● **Text provided**:
________

[Openchemistry-developers] Regarding GSoC 2017

Karol Langner karol.langner at gmail.com
Mon Apr 3 12:10:01 EDT 2017


Hi,

Sounds good. The ML idea is more on the researchy side, although I don't
think it is unreasonable. Of course I do not expect straight NLP to be
particularly successful here. But some kind of classification with
constraints based on prior knowledge should work to some extent.

On Sat, Apr 1, 2017 at 11:31 AM, Kunal Sharma <ks05111996 at gmail.com> wrote:

> Good Evening,
>
> I am sorry for contacting you so late regarding this, but for the past
> week I have been very busy with my mid semester exams. Also, regarding my
> GSoC 2017 project selection I have selected to Refactor the existing
> parsers and Implement new parsers. I have doubts reagarding the feasibility
> of the NLP Parser Project though.
>
> The methods of NLP, including the terminology extraction, developed for
> texts written in natural language, are not necessarily well suited to the
> log files. That is due to the specific characteristics of log files, such
> as the heterogeneity of data and structure. The heterogeneity is not only
> within different file types but also within the file itself. Many times
> there are keywords which keep on repeating themselves many times in one
> documents. There is also the problem of specificity e.g. in two log files,
> QChem and Gaussian the method to extract the value of CCSD energy is very
> different and due to this structural dissimilarity we cannot simply hope to
> apply NLP and get good results.

________

● **To do**: List every distinct abbreviation of two or more letters that is written entirely in capital letters in the mailing list message about GSoC 2017, in order of first appearance.

● **Data block**:
________

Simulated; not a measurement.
{"formula": "MgSn(PO4)2", "space_group": "C2/m", "property": "refractive index and optical absorption", "method": {"name": "r²SCAN by independent particles, moved to HSE06's gap, without excitons, local fields, phonons or spin–orbit coupling", "program": "dft", "known_error": "In our tests on 54 crystals with direct gaps over 1.2 eV, it missed the refractive index measured below the gap by 3% on average, while Abbe numbers were about a quarter too high, and absorption near the edge was often only half the measured."}, "notes": ["The remaining notes are on the crystal's structure and ground state.", "The gap in r²SCAN is typically 20 to 30% too narrow, by our tests."], "values": {"refractive_index_at_long_wavelengths": 1.68, "electronic_permittivity": 2.81, "refractive_index_at_589_nm": 1.69, "refractive_index_at_589_nm_by_polarisation": {"along b": 1.67, "at 27° from a": 1.68, "at 29° from c": 1.72}, "birefringence_at_long_wavelengths": 0.042, "birefringence_at_589_nm": 0.043, "abbe_number": 66, "onset_of_direct_absorption_at_1_per_μm_eV": 5.9, "onset_above_band_gap_eV": 0.95, "onset_of_direct_absorption_at_10_per_μm_eV": 6.58, "direct_absorption_at_589_nm_per_μm": 0, "efficiency_of_an_ideal_solar_cell_0.5_μm_thick_by_direct_absorption_percent": 0.0}, "structure": {"cell": {"a": 7.917, "b": 5.265, "c": 6.558, "beta": 91.28}, "sites": [["Mg", "2a", 0, 0, 0], ["Sn", "2c", 0, 0, 0.5], ["P", "4i", 0.3488, 0, 0.2544], ["O", "4i", 0.2432, 0, 0.0644], ["O", "4i", 0.2499, 0, 0.4537], ["O", "8j", 0.0347, 0.2584, 0.7385]], "relaxed_in": "r²SCAN", "starting_structure": "a calculated one, made by putting other elements into a structure from the Materials Project or the Crystallography Open Database and relaxing it with the learned potential PET-OMat"}, "ground_state": {"method": "r²SCAN", "program": "dft", "energy_above_hull_meV_per_atom": 11, "magnetic_order": "none"}, "notes_on_the_results": {"notes": ["Every transition is moved up by 1.17 eV, which makes the least direct gap 5.01 eV, as in HSE06. The band gap in HSE06 is 4.94 eV, and without phonons nothing is absorbed between the two.", "The transition across r²SCAN's least direct gap, at Γ, is weak: its Kane energy 2|p|²/m is 0.15 eV, as a mean over polarisations. The first transition at that point whose mean Kane energy is 1 eV or more lies 1.71 eV higher.", "Direct absorption that is under 1 per μm, but can still matter in a thick piece, begins at the least direct gap of 5.01 eV.", "Some polarisation reaches 1 per μm at 5.71 eV, and at 6.27 eV all of them do, a spread of 0.56 eV. The first polarisation lies along b and the last at 27° from c, 90° apart. In between, the strongest absorption falls back to 1.8 per μm, at 6.18 eV.", "Up to 12 eV, the mean ε₂, smoothed, has peaks of 1.2 at 7.1 eV and 1.1 at 8.0 eV.", "The onsets share the error of HSE06's gap. In our tests on crystals other than halides to which it gave 4 to 6 eV, HSE06 missed 14 measured band gaps by 0.4 eV on average, nearly always too narrow, and 28 edges of absorption by as much, either way."]}, "run_times": {"this_property": ["HSE06 single point with band energies (12 atoms, 48 k-points, bands at 2 k-points): 13 s on 16 vCPUs (AMD EPYC).", "r²SCAN single point with independent-particle optics, 2 runs (12 atoms, 147 k-points): 13 s (1 k-point for the optics, 20 empty bands) and 2.5 min (33 empty bands) on 4 vCPUs (AMD EPYC).", "Together these used 14 vCPU-minutes."]}}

________

● **Written solution**: EDT, ML, NLP, AM, CCSD